He is a great-grandson of designer Louis Comfort Tiffany. His father, Richard Watson Gilder, was killed flying in the United States Army Air Forces in World War II when Gilder was two years old. He spent most of his childhood with his mother, Anne Spring (Alsop), and his stepfather, Gilder Palmer, on a dairy farm in Tyringham, Massachusetts. Palmer, a college roommate of his father, was deeply involved with his upbringing, as was the family of David Rockefeller, his godfather.

Gilder attended Hamilton School in New York City, Phillips Exeter Academy, and Harvard University, graduating in 1962. He later returned to Harvard as a fellow at the Harvard Institute of Politics, and edited the Ripon Forum, the newspaper of the liberal Republican Ripon Society. Gilder served in the United States Marine Corps. In the 1960s Gilder served as a speechwriter for several prominent officials and candidates, including Nelson Rockefeller, George W. Romney, and Richard Nixon. 

He worked as a spokesman for the liberal Republican Senator Charles Mathias, as antiwar protesters surrounded the capital; some eventually scared Gilder out of his apartment. Gilder moved to Harvard Square the following year, and he became a writer who modeled himself after Joan Didion.

With his college roommate, Bruce Chapman, he wrote an attack on the anti-intellectual policies of the 1964 Republican presidential candidate Barry Goldwater, The Party That Lost Its Head (1966). He later recanted this attack: "The far Right — the same men I dismissed as extremists in my youth — turned out to know far more than I did. At least the 'right-wing extremists', as I confidently called them, were right on almost every major policy issue from welfare to Vietnam to Keynesian economics and defense — while I, in my Neo-Conservative sophistication, was nearly always wrong.

Supply-side economics was formulated in the mid-1970s by Jude Wanniski and Robert L. Bartley at The Wall Street Journal as a counterweight to the reigning "demand-side" Keynesian economics. At the center of the concept was the Laffer curve, the idea that high tax rates reduce government revenue.

Gilder wrote a book extending the ideas of his Visible Man (1978) into the realm of economics, to balance his theory of poverty with a theory of wealth. The book, published as the best-selling Wealth and Poverty in 1981, communicated the ideas of supply-side economics to a wide audience in the United States and the world.

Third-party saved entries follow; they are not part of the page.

Im-3m niobium(100) contact to F-43m cadmium sulfide (100) by ML-r2SCAN+rVV10 with HSE06 band edges (remark: this method failed a lab check) => n-type Schottky barrier 0.35 eV
Imm2 copper germanium telluride (010) contact to R-3c chromia(01-12) by ML-r2SCAN+rVV10 with HSE06 band edges (remark: this method failed a lab check) => n-type Schottky barrier 2.01 eV
I4₁md niobium phosphide (001) contact to R-3m strontium nitride iodide (0001) by ML-r2SCAN+rVV10 with HSE06 band edges (remark: this method failed a lab check) => n-type Schottky barrier 0.85 eV
Cmcm SrSn(111) contact to Pnma thorium diselenide (001) by ML-r2SCAN+rVV10 with HSE06 band edges (remark: this method failed a lab check) => n-type Schottky barrier 0.09 eV
Im-3m molybdenum(110) contact to P2₁/c barium orthotitanate (010) by ML-r2SCAN+rVV10 with HSE06 band edges (remark: this method failed a lab check) => n-type Schottky barrier 2.30 eV
Im-3m Ir3Ge7(110) on P3221 SiO2(01-11) by ML-r2SCAN+rVV10 with HSE06 band edges (remark: this method failed a lab check) => n-type Schottky barrier 3.89 eV
I4/mcm pentatungsten trisilicide (110) contact to P6₃/mmc barium nickelate (10-10) by ML-r2SCAN+rVV10 with HSE06 band edges (remark: this method failed a lab check) => n-type Schottky barrier 0.50 eV
I4/mmm hafnium dihydride (101) contact to Fm-3m magnesium oxide (100), fit 2 by ML-r2SCAN+rVV10 with HSE06 band edges (remark: this method failed a lab check) => n-type Schottky barrier 2.59 eV
Fm-3m cobalt disilicide (111) contact to R-3c aluminum fluoride (0001) by ML-r2SCAN+rVV10 with HSE06 band edges (remark: this method failed a lab check) => n-type Schottky barrier 3.56 eV
P6₃/mmc rhenium(0001) contact to F-43m indium arsenide (110) by ML-r2SCAN+rVV10 with HSE06 band edges (remark: this method failed a lab check) => n-type Schottky barrier -0.60 eV
Fm-3m aluminum(111) contact to P-3m1 Li₂CeN₂(0001) by ML-r2SCAN+rVV10 with HSE06 band edges (remark: this method failed a lab check) => n-type Schottky barrier 0.94 eV
Im-3m Ta(110) on P63mc CdSe(10-10) by ML-r2SCAN+rVV10 with HSE06 band edges (remark: this method failed a lab check) => n-type Schottky barrier -0.14 eV
P6₃/mmc lanthanum(0001) contact to P-31m strontium metaantimonate (11-20), fit 2 by ML-r2SCAN+rVV10 with HSE06 band edges (remark: this method failed a lab check) => n-type Schottky barrier 0.31 eV
Pm-3m NdCd(111) on Cmcm TlI(010) by ML-r2SCAN+rVV10 with HSE06 band edges (remark: this method failed a lab check; 4f levels left out) => n-type Schottky barrier 0.35 eV
I4/mcm Ta2Si(101) on F-43m LiAlGe(100) by ML-r2SCAN+rVV10 with HSE06 band edges (remark: this method failed a lab check) => n-type Schottky barrier 0.32 eV
I4/mmm TiGa₃(001) contact to P-31m cadmium metaarsenate (10-10) by ML-r2SCAN+rVV10 with HSE06 band edges (remark: this method failed a lab check) => n-type Schottky barrier 0.20 eV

Gilder also contributed to the development of supply-side economics when he served as Chairman of the Lehrman Institute's Economic Roundtable, as Program Director for the Manhattan Institute, and as a frequent contributor to Laffer's economic reports and the editorial page of The Wall Street Journal. In the 1990s, he became an evangelist of technology and the Internet. He discussed emerging trends in several books and his newsletter, the Gilder Technology Report.

The first mention of the word "Digerati" on USENET occurred in 1992 and referred to an article by Gilder in Upside magazine. His other books include Life After Television, a 1990 book that predicted microchip "telecomputers" connected by fiberoptic cable would make broadcast-model television obsolete. The book was also notable for being published by the Federal Express company and featuring full-page advertisements for that company on every fifth page.

Gilder wrote the books Microcosm, about Carver Mead and the CMOS microchip revolution; Telecosm, about the promise of fiber optics; and his latest, The Silicon Eye, about the Foveon X3 sensor, a digital camera imager chip. The book cover of the Silicon Eye reads, "How a Silicon Valley Company Aims to Make All Current Computers, Cameras, and Cell Phones Obsolete." The Foveon sensor has not achieved this goal and has not yet been used in cell phones.

Gilder is an investor in private companies and serves as the chairman of the advisory board in Israel-based ASOCS that he discovered during his research for Israel Test.